South Bronx-raised, Los Angeles-based artist Awol Erizku reportedly confirms by text that he was the man behind the camera for the most celebrated portrait session of 2017.

Miss Rosenby Miss Rosen
Photo: Beyoncé’s Instagram announcement (detail).

Crave fave Awol Erizku has made headlines worldwide as the artist who photographed Beyoncé’s pregnancy photographs. The superstar wowed the world on the first day of Black History Month when she posted a portrait of herself on Instagram wearing nothing but a bra, panties, and veil, showing her bare belly swelling with life, with the announcement that she and Jay Z are expecting twins. That post, which set the internet aflame, now has more than 9.2 million likes.

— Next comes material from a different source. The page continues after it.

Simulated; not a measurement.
{"step": "a step that breaks O136–H261, Hf146–H262, Hf159–O214, Hf159–H262, Hf160–O232, Hf173–O243, Hf176–O221 and Hf177–O239 and forms Zn55–O82, O128–Hf172, O136–H262, Hf146–O239, Hf170–O232, Hf172–O201 and O232–H261, which the search gave in place of Hf–O + H₂ → Hf–H + H–O", "site": "one of the stack's own Hf–O bonds", "place": "2.4 Å into the amorphous HfO₂ from interface 1, amorphous InGaZnO₄ under amorphous HfO₂", "stack": "amorphous HfO₂ on amorphous InGaZnO₄", "model": "The clean cell has 260 atoms and is 11.0 × 11.0 Å in the plane. It repeats 14 Å of amorphous InGaZnO₄ and 12 Å of amorphous HfO₂, with no vacuum. The periodic stack has 14 Å of amorphous InGaZnO₄ and 12 Å of amorphous HfO₂, with two abrupt interfaces and no hydrogen. Both glasses were melted and quenched together, with walls to keep their cations from mixing, on the learned potential NEP89, and then annealed on the learned potential PET-MAD, while a restraint kept the layers from polarising along the normal. This one was chosen from 8 that r²SCAN relaxed, by their energies, gaps, built-in fields and odd coordinations. r²SCAN aged it by keeping whichever of 280 local disturbances lowered it, and relaxed its atoms and its period at a fixed area. It is one model of many possible local structures.", "method": "Plane-wave PAW DFT in our DFT code, with waves that fade out about a cutoff of 510 eV and end at 561, the one k-point (¼, ¼, ¼) and 0.01 eV of Gaussian smearing. A model of springs sketched routes for this step, with its possible partners and the sides from which they meet. PET-MAD and another learned potential followed those, and proposed 2 routes. The meta-GGA r²SCAN took a single point at each one's top, and relaxed the ends of each, with all atoms free in a fixed lattice. It ran a climbing-image nudged elastic band of five inner images on 1 of them. The values in the screened hybrid HSE06, the double range-separated hybrid HISS, r²SCAN+rVV10 and the GGA RPBE are single points on r²SCAN's structures. The periodic images of each stage's fitted dipole are removed by this study's own model of layered dielectrics. Every functional's start, top and end were solved with a search for lower electronic states. This is one step at one site of one model, and another mechanism can be lower. The energies have no vibrations, tunnelling or temperature.", "known_errors": "Against 10 measured activation energies of H₂'s reaction with dangling bonds and of the H's loss, with zero-point terms, HSE06 was 0.35 eV off on average (16% of their size). That missed our marks, but beat predicting no change between like cases. The others' mean misses were: HISS 0.36 eV (17%), r²SCAN 0.39 eV (18%). At the Si and Ge of a channel, its barriers counted from H₂ in the gas were on average 0.33 eV too low (21%), and its energies to free an H atom 0.48 eV too high (18%). Those are all in Si, SiGe, SiC or SiO₂, and no other material's, passivant's or step's energy was checked. In 48 cases drawn at random, a wider search from another seed found a top over 0.1 eV lower in r²SCAN for 3, by up to 0.18 eV (10% of its barrier). In 46 cases, VASP's r²SCAN barrier on the same structures differed by 0.02 eV on average (1.5%).", "notes": ["The path was begun for the named step, so a more direct one between these ends can be much lower.", "In r²SCAN the step between the relaxed ends differs from its name, as O136–H261 also breaks, H261–H262 is parted at both ends and O232–H261 also forms.", "In r²SCAN no part of the molecule ends on the bond's own Hf171.", "In r²SCAN the program warned that an end may lie above its minimum, which would make the barrier from it too low.", "In r²SCAN the path passes a well of at least 0.22 eV, so it is more than one step, and only one of its tops was climbed.", "The hybrids' values are single points on r²SCAN's path.", "In HSE06, HISS, r²SCAN, r²SCAN+rVV10 and RPBE the top has an electron in the stack's own bands. Its energy then depends on this thin cell, so no barrier or reaction energy uses it.", "In HSE06, HISS, r²SCAN, r²SCAN+rVV10 and RPBE the end has two electrons in the stack's own bands. Its energy then depends on this thin cell, so no barrier or reaction energy uses it."], "conventions": "The reaction energy is the end's less the start's. Each is this route's own local minimum, with the reactants or the products side by side, and their lowest form can lie well under it. Atoms keep their numbers in the clean stack, but for added ones and the site's own H, which follow those, and z runs across the layers. Each near atom is given in one periodic image, so a bond may cross the cell's edge. An IAO charge is an atom's charge in our DFT code's intrinsic atomic orbitals.", "bonds_in_r²SCAN": {"broken": ["O136–H261", "Hf146–H262", "Hf159–O214", "Hf159–H262", "Hf160–O232", "Hf173–O243", "Hf176–O221", "Hf177–O239"], "formed": ["Zn55–O82", "O128–Hf172", "O136–H262", "Hf146–O239", "Hf170–O232", "Hf172–O201", "O232–H261"]}, "eV over the neutral site alone and H₂ in the gas": {"start": {"HSE06": 1.25, "HISS": 1.2, "r²SCAN": 1.33, "r²SCAN+rVV10": 1.22, "RPBE": 1.9}}, "paths": {"r²SCAN": {"distance_along_it_angstrom": [0.0, 2.55, 4.53, 6.58, 8.59, 10.68, 12.4], "uncorrected_energy_eV": [0.0, 1.45, -0.34, -0.12, -0.89, -0.69, -0.98], "lengths_angstrom": {"Zn55–O82": [3.26, 2.34, 2.84, 3.38, 2.42, 2.34, 2.28], "O128–Hf172": [3.03, 3.17, 3.08, 3.2, 3.24, 3.22, 2.69], "O136–Hf171": [2.59, 2.54, 2.97, 2.68, 2.66, 2.47, 2.5], "O136–H261": [1.02, 0.98, 0.98, 1.47, 1.61, 3.15, 3.18], "O136–H262": [2.23, 2.32, 2.4, 1.57, 0.99, 0.98, 0.99], "Hf146–O239": [3.2, 2.23, 2.33, 2.27, 2.21, 2.2, 2.25], "Hf146–H262": [1.91, 2.52, 2.73, 2.45, 2.64, 2.69, 2.65], "Hf159–O214": [2.32, 2.38, 2.49, 2.95, 2.69, 3.15, 2.83], "Hf159–H262": [1.98, 2.91, 2.52, 2.62, 3.58, 3.64, 3.68], "Hf160–O232": [2.2, 2.24, 2.22, 2.34, 2.28, 2.47, 2.99], "Hf170–O232": [3.33, 3.28, 3.1, 3.45, 3.51, 3.28, 2.43], "Hf171–H261": [2.56, 2.83, 2.31, 2.19, 2.27, 2.55, 2.62], "Hf172–O201": [3.22, 3.13, 3.33, 3.07, 2.92, 2.75, 2.69], "Hf173–O243": [2.25, 2.3, 2.47, 2.34, 2.26, 2.3, 2.85], "Hf176–O221": [2.63, 2.97, 3.0, 3.06, 3.04, 3.13, 3.27], "Hf177–O239": [2.22, 2.95, 3.03, 3.31, 3.08, 3.08, 2.89], "O232–H261": [4.56, 5.03, 3.66, 3.0, 3.27, 1.31, 0.98], "H261–H262": [1.22, 2.23, 1.85, 1.68, 2.09, 3.89, 3.99]}}}, "hydrogen's_vibrations_in_r²SCAN": {"moving_atoms_with_all_others_held": ["H261", "H262"], "harmonic_modes_per_cm": {"start": [932, 1066, 1255, 1474, 1667, 2605], "top": ["696i", 597, 871, 898, 1098, 3239], "end": [820, 905, 1143, 1146, 3102, 3282]}, "zero_point_energy_to_add_eV": {"barrier": {"H": -0.142, "D": -0.101}, "reverse_barrier": {"H": -0.229, "D": -0.162}, "reaction_energy": {"H": 0.087, "D": 0.061}}}, "electrons_in_HSE06": {"gap of amorphous InGaZnO₄, eV": 2.62, "start": {"iao_charges": {"H261": 0.32, "H262": -0.26, "O136": -0.88, "Hf171": 1.58}, "localised orbitals over the valence edge of amorphous InGaZnO₄": [{"eV": 1.01, "spin": "both", "filling": 1.0, "largest_shares": {"H262": 0.28, "O64": 0.14, "O84": 0.09, "O198": 0.06}}]}, "top": {"iao_charges": {"H261": 0.35, "H262": 0.03, "O136": -0.87, "Hf171": 1.58}, "hirshfeld_spins": {"H262": 0.27, "O64": 0.24, "Hf173": 0.23}}, "end": {"iao_charges": {"H261": 0.34, "H262": 0.35, "O136": -0.84, "Hf171": 1.56}}}, "ends_in_r²SCAN": {"start": [{"atom": "H261", "bonds_angstrom": {"O136": 1.017}}, {"atom": "H262", "bonds_angstrom": {"Hf146": 1.909, "Hf159": 1.977}, "bond_angles_degrees": [106.6]}, {"atom": "O136", "bonds_angstrom": {"H261": 1.017, "Zn55": 2.016, "Hf173": 2.126}, "bond_angles_degrees": [100.7, 103.2, 121.2]}, {"atom": "Hf171", "bonds_angstrom": {"O214": 1.973, "O190": 2.086, "O109": 2.104, "O255": 2.162, "O182": 2.245, "O129": 2.266}}], "end": [{"atom": "H261", "bonds_angstrom": {"O232": 0.978}}, {"atom": "H262", "bonds_angstrom": {"O136": 0.989}}, {"atom": "O136", "bonds_angstrom": {"H262": 0.989, "Hf173": 2.102, "Zn55": 2.227, "Hf171": 2.501}, "bond_angles_degrees": [83.9, 90.4, 100.4, 109.0, 122.5, 137.1]}, {"atom": "Hf171", "bonds_angstrom": {"O214": 1.975, "O109": 2.081, "O190": 2.101, "O182": 2.114, "O129": 2.28, "O255": 2.338, "O136": 2.501}}]}, "near_atoms_in_r²SCAN_angstrom": {"start": {"H262": [-0.48, -1.63, -0.66], "O64": [0.92, -1.09, 0.97], "Hf173": [0.21, 1.64, -1.23], "H261": [-0.78, -0.67, -1.35], "O136": [-1.17, 0.14, -1.83], "O214": [-2.19, -0.59, 0.54], "Hf146": [1.39, -1.84, -0.98], "O243": [-0.96, 2.29, 0.58], "O229": [1.54, 0.03, -2.0], "Hf160": [-1.84, 0.93, 1.96], "Hf159": [-0.83, -2.36, 1.15], "O84": [0.29, -2.65, -2.53], "O239": [3.62, -0.39, 0.8], "O198": [0.74, -3.56, 0.06], "Hf171": [-3.28, -1.14, -1.02], "O129": [-2.16, -3.08, -0.64], "O89": [-1.79, 2.78, -1.86], "O201": [0.62, 3.79, -0.71], "O232": [-3.41, 2.18, 1.05], "Hf172": [-2.53, 3.49, -0.11], "Zn55": [-1.29, -0.47, -3.75], "O182": [-2.59, -1.93, -3.01], "O109": [-3.91, 0.45, -2.24], "Hf143": [-1.46, -3.67, -2.5], "O241": [-3.86, 0.28, 2.86], "O255": [-4.94, -0.26, 0.04], "O63": [-1.95, 1.23, -4.47], "Hf147": [-3.17, 2.26, -3.25], "O190": [-4.69, -2.63, -0.65], "O221": [1.5, 5.24, 1.58], "Hf170": [5.35, 1.24, -1.23], "Hf177": [5.29, 0.59, 1.89], "O128": [-2.83, -5.17, -2.02], "O82": [-4.18, -0.89, -5.21], "Hf176": [0.25, -5.15, 3.82]}, "top, those over 0.1 Å from the start": {"H262": [0.0, 0.0, 0.0], "O64": [0.62, -0.99, 0.94], "H261": [-0.58, -0.78, -2.0], "O136": [-1.17, 0.01, -2.0], "Hf146": [1.68, -1.71, -0.77], "Hf159": [-0.85, -2.49, 1.25], "O84": [0.23, -2.39, -2.19], "O239": [3.2, -0.75, 0.55], "O198": [0.88, -3.4, 0.19], "O129": [-1.98, -3.08, -0.55], "O89": [-1.82, 2.71, -1.8], "O201": [0.53, 3.76, -0.74], "O232": [-3.43, 2.05, 1.02], "Zn55": [-1.71, -0.46, -3.98], "O182": [-2.65, -1.99, -2.89], "O241": [-3.75, 0.26, 2.92], "O255": [-5.06, -0.3, 0.0], "O63": [-1.94, 1.38, -4.49], "O190": [-4.58, -2.66, -0.63], "O221": [1.56, 5.16, 1.43], "Hf177": [5.49, 0.52, 1.9], "O82": [-3.77, -0.77, -5.03], "Hf176": [0.17, -5.19, 3.97]}, "end, those over 0.1 Å from the start": {"H262": [-0.51, -0.91, -2.03], "O64": [0.56, -1.01, 0.83], "Hf173": [0.18, 1.52, -1.4], "H261": [-3.09, 1.2, 0.17], "O136": [-1.07, -0.1, -1.91], "O214": [-2.26, -0.3, 0.49], "Hf146": [1.67, -1.73, -0.78], "O243": [-1.2, 2.48, 0.9], "O229": [1.64, 0.02, -2.03], "Hf160": [-1.67, 0.8, 2.12], "Hf159": [-0.75, -2.57, 1.25], "O84": [0.27, -2.42, -2.23], "O239": [3.17, -0.73, 0.56], "O198": [0.91, -3.46, 0.17], "Hf171": [-3.18, -1.12, -1.05], "O129": [-1.95, -2.96, -0.54], "O89": [-1.71, 2.62, -1.89], "O201": [0.31, 3.74, -0.78], "O232": [-3.61, 2.03, 0.21], "Hf172": [-2.33, 3.66, -0.27], "Zn55": [-1.7, -0.51, -4.0], "O182": [-2.61, -2.0, -2.88], "O109": [-3.8, 0.5, -2.21], "O241": [-3.73, 0.32, 2.82], "O255": [-5.08, -0.29, 0.04], "O63": [-1.84, 1.35, -4.46], "O190": [-4.57, -2.64, -0.63], "O221": [1.62, 5.05, 1.28], "Hf170": [5.51, 1.37, -1.18], "Hf177": [5.4, 0.52, 1.92], "O128": [-2.62, -5.2, -1.87], "O82": [-3.73, -0.78, -5.01], "Hf176": [0.15, -5.2, 4.1]}}, "run_times": ["r²SCAN relaxation in our DFT code (260 atoms): 120 s on 16 vCPUs (AMD EPYC).", "r²SCAN single point with a search for lower states in our DFT code, 4 runs (260 to 262 atoms): 162 to 605 s each on 32 vCPUs (AMD EPYC).", "sketches of the reaction's routes from a model of springs: 3 s on 2 vCPUs (AMD EPYC).", "searches for saddles and their ends with a learned potential, and not DFT (262 atoms): 56 s on one shared H100.", "r²SCAN single point in our DFT code, 2 runs (262 atoms): 74 to 77 s each on 16 vCPUs (AMD EPYC).", "r²SCAN relaxation of a reaction's end in our DFT code, 4 runs (262 atoms): 156 to 364 s each on 16 vCPUs (AMD EPYC).", "search of the reaction's routes with the learned potential PET-MAD (262 atoms): 929 s on 16 vCPUs (AMD EPYC).", "r²SCAN elastic band in our DFT code (262 atoms): 1,930 s on 32 vCPUs (AMD EPYC).", "HSE06 single point with a search for lower states in our DFT code (262 atoms): 1,854 s on 32 vCPUs (AMD EPYC).", "HSE06 single point with a search for lower states in our DFT code, 3 runs (260 to 262 atoms): 61 to 70 s each on one H200.", "HISS single point with a search for lower states in our DFT code, 4 runs (260 to 262 atoms): 84 to 125 s each on one H200.", "RPBE single point with a search for lower states in our DFT code, 4 runs (260 to 262 atoms): 84 to 208 s each on 32 vCPUs (AMD EPYC).", "r²SCAN+rVV10 single point with a search for lower states in our DFT code, 4 runs (260 to 262 atoms): 98 to 321 s each on 32 vCPUs (AMD EPYC).", "r²SCAN displacements of hydrogen in our DFT code, 3 runs (262 atoms): 469 to 540 s each on 16 vCPUs (AMD EPYC)."]}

Also: Awol Erizku Embraces Sight & Sound to Create an Exhibition Dedicated to the Power of Love

Seated in profile in front of an enormous wreath, Beyoncé evoked the goddess of fertility and the rites of spring. Yesterday, ARTNews reported that a source close to Nina Johnson gallery, Miami, revealed that Awol Erizku confirmed via text that he took the photograph.

The announcement was timed with the release of a larger selection of photographs from the series currently on view on Beyoncé’s website. Here we see Beyoncé in various states of undress, both on land surrounded by flowers and underwater covered by gauze. The photographs, which channel the spirit of The Empress and of Yemaya, both manifestations of the great mother and the spirit of nature, are superimposed with the words “I HAVE THREE HEARTS” when the cursor rolls over them.

The photographs are a radical departure from Beyoncé’s previous pregnancy with Blue Ivy, which she kept very much underwraps, revealing images for the very first time in the 2016 release of Lemonade. Beyoncé’s privacy led to a rumor that she was not actually pregnant at the time. Those words will not be spoken this time around.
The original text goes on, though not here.